What you will do - Transcribe only the lines between the first line of the records and the line containing "BaZrO3 (perovskite), pseudomorphic", inclusive, exactly as written.

Information shown -
- diamond-cubic Ge in Fd-3m, interstitial O next to interstitial O, at the measured lattice, charge 0, Cs symmetry: PBEsol mean distance from O to 2 Ge neighbours (for the other of the defect's two O, 64-site cell, one k-point) 1.804 Å, mean distance from O to 2 Ge neighbours (for one of the defect's two O, 64-site cell, one k-point) 1.801 Å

CuGa(SO₄)₂ in C2/m, #12 was studied in DFT (r2SCAN), where its electron Frohlich coupling equals 2.67, its electron polaron binding equals 148 meV, its electron polaron mass equals 0.94 m_e, its hole Frohlich coupling equals 12.4 and its mean longitudinal polar phonon equals 54 meV.
Within r2SCAN+rVV10 and r2SCAN, MgIn₂Te₄ (magnesium indium telluride) in P-42m, #111 is found to have an electron Frohlich coupling of 0.365, an electron polaron binding of 7.8 meV, an electron polaron mass of 0.17 m_e, a hole Frohlich coupling of 0.799, a hole polaron binding of 17 meV and a hole polaron mass of 0.83 m_e.
Within r2SCAN+rVV10 and r2SCAN, NaSbF₄ (sodium tetrafluoroantimonate) in P2₁/c, #14 is found to have an electron Frohlich coupling of 5.04, an electron polaron binding of 256 meV, a hole Frohlich coupling of 7.64 and a mean longitudinal polar phonon of 47 meV.
PrAlO3 in R-3c was studied in DFT (r2SCAN), where its electron Frohlich coupling equals 2.26, its electron polaron binding equals 165 meV, its electron polaron mass equals 1.1 m_e and its mean longitudinal polar phonon equals 71 meV.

Calculated properties

BaZrO3 (perovskite), pseudomorphic (110) layer, in-plane strain εxx = εyy = 0%, P-1, pseudocubic axes b ≥ a, one domain, constant-strain conditions at 0 K by PBEsol (remark: not checked against measurements; its symmetry isn't settled) → mean static permittivity 55.9, static permittivity normal to the film 53.9, static permittivity along a 55.6, static permittivity along b 52.4, static permittivity along c 59.7
reaction Al(acac)(CH3)* → Al(acac)* + CH3* on Ru(0001), acac: acetylacetonate by optB88-vdW//rev-vdW-DF2 (remark: this method puts whole depositions too far uphill) → reaction energy (each species adsorbed separately) 0.33 eV
C at the coincidence interface of Cu(111) with Si-terminated 3C-SiC(111), one solute atom per 0.72 nm², matched at 13:9 surface cells, rotated by 13.9°, SiC strained by -1.4% and -1.4% by r2SCAN (remark: not checked against measurements; an idealized interface, with no sites tried inside the SiC; the conductor would break within itself first) → free-surface segregation energy from an interstitial site in bulk Cu (negative if bound) (solute on the Cu fracture surface) -0.30 eV
gas-phase reaction in which CH3CH2I adds oxidatively to the acetylacetonato complex Ir(acac)(CO) to produce Ir(C2H5)(acac)I(CO), acac: acetylacetonate by PBE0-D3(BJ)//ωB97X-D3(BJ) (remark: the same calculation in ωB97M-V missed its lab check on transition metals' reaction enthalpies) → reaction enthalpy at 298 K -239.7 kJ/mol
amorphous In-Ga-Zn oxide (In:Ga:Zn = 5:1:3), In atom (bonded to 5 O; 3.11 Å from the defect) at interstitial H (charge -1; as a hydroxyl; nearest metals Zn at 2.6 Å, In at 2.8 Å, In at 2.9 Å, In at 3.1 Å and In at 3.1 Å) by LAK on r2SCAN geometries (remark: such values missed their lab check, which had only other elements; a learned potential made the glass; metals trap two of the electrons, and in HSE06 such forms are almost never as stable as charge +1; includes a lasting rearrangement of the glass) → quadrupole coupling C_Q of ¹¹⁵In 376 MHz
the gas-phase dissociative ionization e⁻ + SnCl3(OSiH3) → SnCl3⁺ + SiH3O + 2 e⁻ by PBE0-D3(BJ)//ωB97X-D3(BJ) (remark: not checked against measurements) → thermochemical threshold energy at 0 K 12.29 eV
Si(110) with a single hydrogen atom chemisorbed on each first-layer silicon atom, etch step (*Si)(*SiH)2SiH + HF(g) + NH3(g) → (*Si)(*SiH)2SiF + H2(g) + NH3(g) (HF replacing H, with NH3 as the proton's relay), 1.25 nm² slab model by RPBE//r2SCAN+rVV10 (remark: not checked against measurements) → co-adsorption energy of both molecules before reaction (negative if bound) -0.45 eV, reaction energy (from the separated reactants to the separated products) -0.85 eV, reaction energy (from the separated reactants to the adsorbed products, before desorption) -0.74 eV, desorption energy of both gaseous products -0.11 eV
monoclinic Ga2O3, Hg at the Ga position, ground-state configuration in each charge state by r2SCAN (remark: the supercell may bias an open shell's anisotropy; not checked against measurements) → slope of the formation energy with tensile biaxial strain in the (001) plane (charge 0) -195 meV/%, slope of the formation energy with tensile strain under uniaxial stress along [100] (charge 0) -13 meV/%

rhombohedral B₄C
functional: r²SCAN
elastic constant C11: 523 GPa
elastic constant C12: 113 GPa
elastic constant C13: 72.0 GPa
elastic constant C33: 547 GPa
elastic constant C44: 155 GPa
elastic constant C14: 17.3 GPa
First-principles data

Q: What does DFT-r2SCAN give for CsFe6Co14Ga10 [P-4m2]?
A: The calculated band gap is 0.00 eV.

Task: estimate the DFT-HSE06 result for LiMgZnInO4 [I-4m2].
Answer: calculated band gap 3.46 eV

Q: What does DFT-HSE06 give for In₃TiSe₃S₂ [P-3]?
A: The calculated band gap is 0.53 eV.

Task: estimate the DFT-HSE06 result for Lu₂S₃ [Ia-3].
Answer: calculated band gap 3.22 eV
Measurements on Lu2S3 (R-3c) find a band gap of 3.44 eV (295 K, optical absorption edge).

Task: estimate the r²SCAN+rVV10 result for SrCu₂SiSe₄ [P3₁21].
Answer: calculated band gap 1.66 eV

Task: estimate the DFT-r2SCAN result for Na3Ba24Ca46P47 [P31m].
Answer: calculated band gap 1.29 eV

Q: What does r²SCAN+D4 give for Ta₅SeS [I4mm]?
A: The calculated band gap is 0.00 eV.

Q: What does DFT-HSE06 give for SrTh₃CN₃ [I4/mmm]?
A: The calculated band gap is 0.00 eV.

Q: What does DFT-HSE06 give for FeW₁₇S₃₆ [Amm2]?
A: The calculated band gap is 0.00 eV.

Task: estimate the HSE06+D3 result for Mg₃RuI₈ [P-3m1].
Answer: calculated band gap 2.91 eV

Task: estimate the DFT-HSE06 result for CuTaO₃ [C2/m].
Answer: calculated band gap 2.98 eV
Measurements on CuTaO3 (R-3c) find a band gap of 2.23 eV (powder, diffuse reflectance).

Task: estimate the DFT-HSE06 result for CeTh₇O₁₆ [Fm-3m].
Answer: calculated band gap 3.61 eV

Q: What does r²SCAN+rVV10 give for RbSn₂CN₃H₆Br₆ [R3]?
A: The calculated band gap is 2.92 eV.

Task: estimate the DFT-HSE06 result for Y₂Bi₁₂HfRuO₂₄ [R-3].
Answer: calculated band gap 2.27 eV

Q: What does HSEsol give for SrLa12Sn2TcO24 [R-3]?
A: The calculated band gap is 2.04 eV.

Task: estimate the DFT-HSE06 result for AlSiTe [R-3m].
Answer: calculated band gap 1.66 eV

We ran r2SCAN on r2SCAN+rVV10 geometries on a surface Ta atom (bonded to 5 N, and to O of the adsorbate; 0.6 Å below the adsorbate-free surface's top heavy atom; one of 2 alike) beside intact adsorbed HCOOH on clean cubic TaN(100) in a distorted geometry (at a coverage of 0.65/nm²) (remark: the thin slab distorts; the surface is metastable, as it has a lower form; at best metastable, as a reacted form is lower) and found that its ground-state QTAIM charge of Ta is 1.78 e, its net Bader charge of the core-ionized tantalum atom, core-hole charge included is 1.28 e and its range of initial-state Ta 4f7/2 core-level shifts among like atoms (max − min) is 0.07 eV.
We ran r2SCAN on a Ta atom (bonded to 2 O at 2.01 to 2.05 Å and 5 N at 2.22 to 2.26 Å; in the electrode's outer plane) in a stack of amorphous HfO2 sandwiched between TaN(001) electrodes with 4.8 additional O atoms/nm² (remark: one small model of the interface; the stack has a lower, rebuilt form) and found that its ground-state QTAIM charge of Ta is 2.61 e.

Within r²SCAN, anatase-type tin dioxide (uniaxial strain ∥ [001]: +3%) is found to have a calculated E_gap of 2.40 eV. In experiments on SnO2 (phase not stated), the band gap is 3.5 eV (approximate value, undoped n-type).
Within PET-MAD-S 1.6 (machine-learned potential), Co3Ru3WTa (P4mm) ((001) in-plane biaxial strain of +0.75%) is found to have an average volume per atom of 13.1 A^3/atom.
Mo2ZrHfN4 (P-6m2) was studied in PBEsol, where its density of states N(E) averaged over approximately EF ± 0.4 eV equals 0.289 states/eV per atom.
Within HSE06, HfGe3O8 (Immm) is found to have a calculated Eg^dir of 3.095 eV.
Re7VGeSi13 (Cm) was studied in PBE, where its enthalpy of formation equals -0.34 eV/atom.
Ga3AlP4 (P3m1) was studied in HSE06@PBE, where its calculated E_gap equals 2.16 eV.
PtSeTe (P-3m1) (P-3m1-ordered, unlike-pair fraction 50%) was studied in r²SCAN+D3(BJ), where its unit-cell edge length a equals 3.903 Å, its length of lattice vector c equals 10.20 Å, its calculated density equals 9.912 g cm⁻³ and its average nearest-neighbor distance equals 2.613 Å.
Fe2RuTiO6 (R3) was studied in PBE, where its calculated density equals 5.663 g cm⁻³, its average nearest-neighbor distance equals 1.937 Å, its unit-cell edge length a equals 5.042 Å, its length of lattice vector c equals 14.25 Å and its average Ti-site bond length (6 nearest neighbors) equals 2.003 Å.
DFT results

Task: estimate the r2SCAN meta-GGA result for SrMg6In6 (C2/m).
Answer: a 12.10 Å, b 9.854 Å and length of lattice vector c 6.263 Å

Q: What does r2SCAN+rVV10 give for substitutional germanium on the mercury site in montroydite (HgO) (1/16 substitution)?
A: The a is 6.629 Å, the b is 5.270 Å, the length of lattice vector c is 3.636 Å, the average distance from the dopant site to its 2 nearest neighbors is 1.752 Å and the volumetric strain based on volume per atom is -1.358 %.

Q: What does DFT (PBEsol) give for substitutional tantalum on the uranium site in KU2Se6 (#71) (dopant: Ta, 25%)?
A: The near-Fermi-level density of states (DOS, window half-width ≈ 0.4 eV) is 1.081 states/eV per atom, the electron spin polarization in an energy window around EF is 80.04 %, the net spin magnetic moment per cell is 6.444 μB and the maximum spin magnetic moment on a single atom is 1.839 μB.

Task: estimate the HSE06 hybrid DFT result for K2AgAuZrTe4 (#21).
Answer: density 5.339 g/cm3, average nearest-neighbour interatomic distance 2.989 Å, a 6.342 Å, b 14.77 Å, length of lattice vector c 6.540 Å and average distance between Ag and its 4 nearest neighbours 2.827 Å

Task: estimate the r2SCAN meta-GGA result for substitutional arsenic on the phosphorus site in BaSrPd2P2 (#164) (1/8 substitution).
Answer: near-Fermi-level density of states (DOS, window half-width ≈ 0.4 eV) 0.533 states/eV per atom

Q: What does HSE06 hybrid DFT give for the (010) Sc3Hf2NbN6 surface (#12) (4.7 Å slab)?
A: The near-Fermi-level density of states (DOS, window half-width ≈ 0.2 eV) is 0.449 states/eV per atom.

Q: What does HSE06 hybrid DFT give for LaZnGa3 (#11)?
A: The computed band gap is 0.00 eV.

Task: estimate the DFT (PBEsol) result for Sc3GaAlN5 (Imm2) (remark: without LO-TO splitting).
Answer: highest optical phonon frequency at Γ 702 cm⁻¹

Q: What does DFT (PBEsol) give for LaPt2Ge (#63)?
A: The near-Fermi-level density of states (DOS, window half-width ≈ 0.2 eV) is 0.712 states/eV per atom.

Task: estimate the MACE-MPA-0 (machine-learned potential) result for substitutional tin on the phosphorus site (3-fold site) in BaP3 (#12) (1/24 substitution).
Answer: substitutional energy 0.57 eV

Task: estimate the HISS result for the (001) Tl2HgSiTe4 surface (#121) (17.5 Å slab).
Answer: work function φ 5.46 eV

Task: estimate the r2SCAN meta-GGA result for the (010) MnFe4 surface (#69) (5.9 Å slab) (remark: doubtful).
Answer: magnetization M 2.55 μB/atom

Task: estimate the DFT (PBEsol) result for the (010) HgZn2S3 surface (#36) (10.2 Å slab).
Answer: computed lowest direct band-gap energy E_dir 1.085 eV

Q: What does DFT (PBEsol) give for Pb4SnSe2Te3 (#44) (remark: without LO-TO splitting)?
A: The highest optical phonon frequency at Γ is 131 cm⁻¹.

Q: What does r2SCAN+D3(BJ) give for the (010) surface of Zr2Ru3PdSi3 (Amm2) (5.4 Å film)?
A: The work function φ is 3.83 eV.

Q: What does PET-OMat-S (machine-learned potential) give for a neutral silicon-site vacancy (next to 4 Mo, 6 Si, 1 Ta and 1 Ti) in TiMo2TaSi4 (#25) (pure-element reservoirs, 32-atom supercell)?
A: The defect formation enthalpy ΔHf is 2.21 eV.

Computed values

## MoNbS4 (space group P-6m2), neutral Mo interstitial, 24-atom cell, from the pure elements
LDA results
remark: doubtful: it includes the strain energy of another functional's geometry
defect formation energy: -0.67 eV

## monoclinic SnSSe (space group Cm), two-dimensional (2D) nanosheet, 1 layer
r2SCAN+D3(BJ) results
cleavage energy: 0.29 J/m^2

## hexagonal Ge$_3$Si (space group P6$_3$mc), (10-10) slab, 13.7 Å film, hydrogen-capped
PBEsol results
IP: 4.31 eV

## monoclinic Mo$_2$TeS$_3$ (space group Cm), two-dimensional (2D) nanosheet, 1 layer
vdW-DF results
remark: doubtful
IP: 5.13 eV

## cubic gallium antimonide (GaSb) (space group Pa-3), (001) slab, 7.5 Å film
PBE results
IP: 4.40 eV
experiment: GaSb (F-43m): ionisation energy 4.76 eV

## PtSSe (space group P21/m), sheet, 2 layers
r2SCAN+D3(BJ) results
⟨d$_{NN}$⟩: 2.424 Å
thickness between the outermost atoms: 7.975 Å
average interlayer spacing: 5.330 Å

## tetradymite-type Bi$_2$Te$_2$Se, two-dimensional (2D) nanosheet, 2 layers
vdW-DF2 results
cleavage energy: 0.25 J/m^2

## trigonal Ga$_2$SeS (space group P3m1)
PBE+D3(BJ) results
atomic volume: 22.9 Å^3/atom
Compound  Space group  Case  Method  Result
GeSeTe  -  2D form, +0.5% in-plane biaxial strain  DFT-r2SCAN  avg. NN distance r_NN 2.661 angstrom; vertical distance between the top and bottom atoms 3.243 angstrom; shortest Te nearest-neighbour distance 2.808 angstrom; maximum first-shell Te–neighbour separation r_max 2.808 angstrom
Ba3Li3CdAu4  Cm  on the lattice of Ba3Mg3CdAu4  DFT-PBEsol  avg. NN distance r_NN 2.963 angstrom; ⟨d_NN⟩ (Li site, 10-fold coordination) 3.179 angstrom
Sc2YAlN4  P4mm  on the lattice of Sc2InAlN4  DFT-HSE06  avg. NN distance r_NN 2.100 angstrom; ⟨d_NN⟩ (Y site, 6-fold coordination) 2.256 angstrom
Co6NiTa2V2  No. 156  under biaxial strain of -4.5% in the (0001) plane, other dimensions fixed  DFT-r2SCAN  avg. NN distance r_NN 2.306 angstrom; shortest Co nearest-neighbour distance 2.193 angstrom; maximum first-shell Co–neighbour separation r_max 2.823 angstrom
MnGa6  Cmcm  -  DFT-PBEsol  avg. NN distance r_NN 2.498 angstrom; cell parameter a 7.469 angstrom; lattice constant c 8.874 angstrom; average distance from the Ga site to its first coordination shell 2.849 angstrom
La2O3  No. 62  under biaxial strain of +1% in the (100) plane, other dimensions fixed  DFT-r2SCAN  avg. NN distance r_NN 2.415 angstrom; shortest O nearest-neighbour distance 2.367 angstrom; maximum first-shell O–neighbour separation r_max 2.807 angstrom
LaSb  No. 123  in the PuSb lattice  DFT-PBEsol  avg. NN distance r_NN 3.217 angstrom; ⟨d_NN⟩ (La site, 12-fold coordination) 3.295 angstrom
CHgMn2  No. 166  120° spin-spiral state  DFT-PBEsol  avg. NN distance r_NN 2.179 angstrom
Li2MoNaO4  No. 121  in the NaLi2CrO4 lattice  DFT-r2SCAN  avg. NN distance r_NN 1.914 angstrom; ⟨d_NN⟩ (Mo site, 4-fold coordination) 1.836 angstrom
Ag2As2Cs3K  No. 6  in the Cs3KAg2P2 lattice  DFT-HSE06  avg. NN distance r_NN 3.071 angstrom; ⟨d_NN⟩ (As site, 2-fold coordination) 2.535 angstrom
Ni2Ru3Y  No. 191  in the YFe3Ni2 lattice  DFT-PBEsol  avg. NN distance r_NN 2.485 angstrom; ⟨d_NN⟩ (Ru site, 8-fold coordination) 2.430 angstrom
BaCoP2V  No. 119  in the SrVCoP2 lattice  DFT-PBEsol  avg. NN distance r_NN 2.445 angstrom; ⟨d_NN⟩ (Ba site, 20-fold coordination) 3.440 angstrom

First-principles data

ZnAgSr (P-62m) was studied in vdW-DF2 (remark: doubtful: it relaxed to a cell whose proportions differ from the given one's by over 8%), where its heat of formation equals -0.42 eV per atom.
MgCu2GeTe4 (I-4) was studied in DFT (PBEsol), where its heat of formation equals -0.22 eV per atom.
DFT results

With HSE06, we obtain for a substitutional Sb impurity at the Ge site in ZnCu2GeTe3S (Cm, No. 8) an ε(+1/0) − Ev of 0.27 eV and an Ec − ε(+1/0) of 0.22 eV.
Calculations on a P vacancy in ordered ZnSiAs1.5P0.5 (C2, No. 5) with r2SCAN with HSE06 band edges (remark: further charges may be stable) yield an ε(+1/−1) − Ev of 0.78 eV, an Ec − ε(+1/−1) of 1.01 eV, an ε(−1/−2) − Ev of 1.45 eV and an Ec − ε(−1/−2) of 0.34 eV.
With r2SCAN with HSE06 band edges, we obtain for a Sc vacancy in double perovskite ScSr2SbO6 (P2_1/c, No. 14) (remark: further charges may be stable) a 300 K emission peak width (FWHM) for capture of a CBM electron by the -2 charge state of 0.72 eV.
With r2SCAN+rVV10 with HSE06 band edges, we obtain for Te on Sb's site in zinc-blende GaSb (F-43m) (remark: further charges may be stable) an ε(+1/0) − Ev of 0.87 eV and an Ec − ε(+1/0) of 0.00 eV.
DFT results

Mg2ScTaO6 (R3)
functional: HSE
conduction-band effective mass: 1.73 m_0

MoH3F3 (R3m), at 8 GPa
functional: r2SCAN+D3(BJ)
remark: doubtful
conduction-band effective mass: 2.81 m_0

Pb5STe4 (Imm2)
functional: DFT-LDA
remark: doubtful
conduction-band effective mass: 0.89 m_0

KIn3As2Se2 (P-4m2)
functional: SG4
conduction-band effective mass: 0.07 m_0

Result of the task -
- diamond-cubic Ge in Fd-3m, interstitial O next to interstitial O, at the measured lattice, charge 0, Cs symmetry: PBEsol mean distance from O to 2 Ge neighbours (for the other of the defect's two O, 64-site cell, one k-point) 1.804 Å, mean distance from O to 2 Ge neighbours (for one of the defect's two O, 64-site cell, one k-point) 1.801 Å

CuGa(SO₄)₂ in C2/m, #12 was studied in DFT (r2SCAN), where its electron Frohlich coupling equals 2.67, its electron polaron binding equals 148 meV, its electron polaron mass equals 0.94 m_e, its hole Frohlich coupling equals 12.4 and its mean longitudinal polar phonon equals 54 meV.
Within r2SCAN+rVV10 and r2SCAN, MgIn₂Te₄ (magnesium indium telluride) in P-42m, #111 is found to have an electron Frohlich coupling of 0.365, an electron polaron binding of 7.8 meV, an electron polaron mass of 0.17 m_e, a hole Frohlich coupling of 0.799, a hole polaron binding of 17 meV and a hole polaron mass of 0.83 m_e.
Within r2SCAN+rVV10 and r2SCAN, NaSbF₄ (sodium tetrafluoroantimonate) in P2₁/c, #14 is found to have an electron Frohlich coupling of 5.04, an electron polaron binding of 256 meV, a hole Frohlich coupling of 7.64 and a mean longitudinal polar phonon of 47 meV.
PrAlO3 in R-3c was studied in DFT (r2SCAN), where its electron Frohlich coupling equals 2.26, its electron polaron binding equals 165 meV, its electron polaron mass equals 1.1 m_e and its mean longitudinal polar phonon equals 71 meV.

Calculated properties

BaZrO3 (perovskite), pseudomorphic (110) layer, in-plane strain εxx = εyy = 0%, P-1, pseudocubic axes b ≥ a, one domain, constant-strain conditions at 0 K by PBEsol (remark: not checked against measurements; its symmetry isn't settled) → mean static permittivity 55.9, static permittivity normal to the film 53.9, static permittivity along a 55.6, static permittivity along b 52.4, static permittivity along c 59.7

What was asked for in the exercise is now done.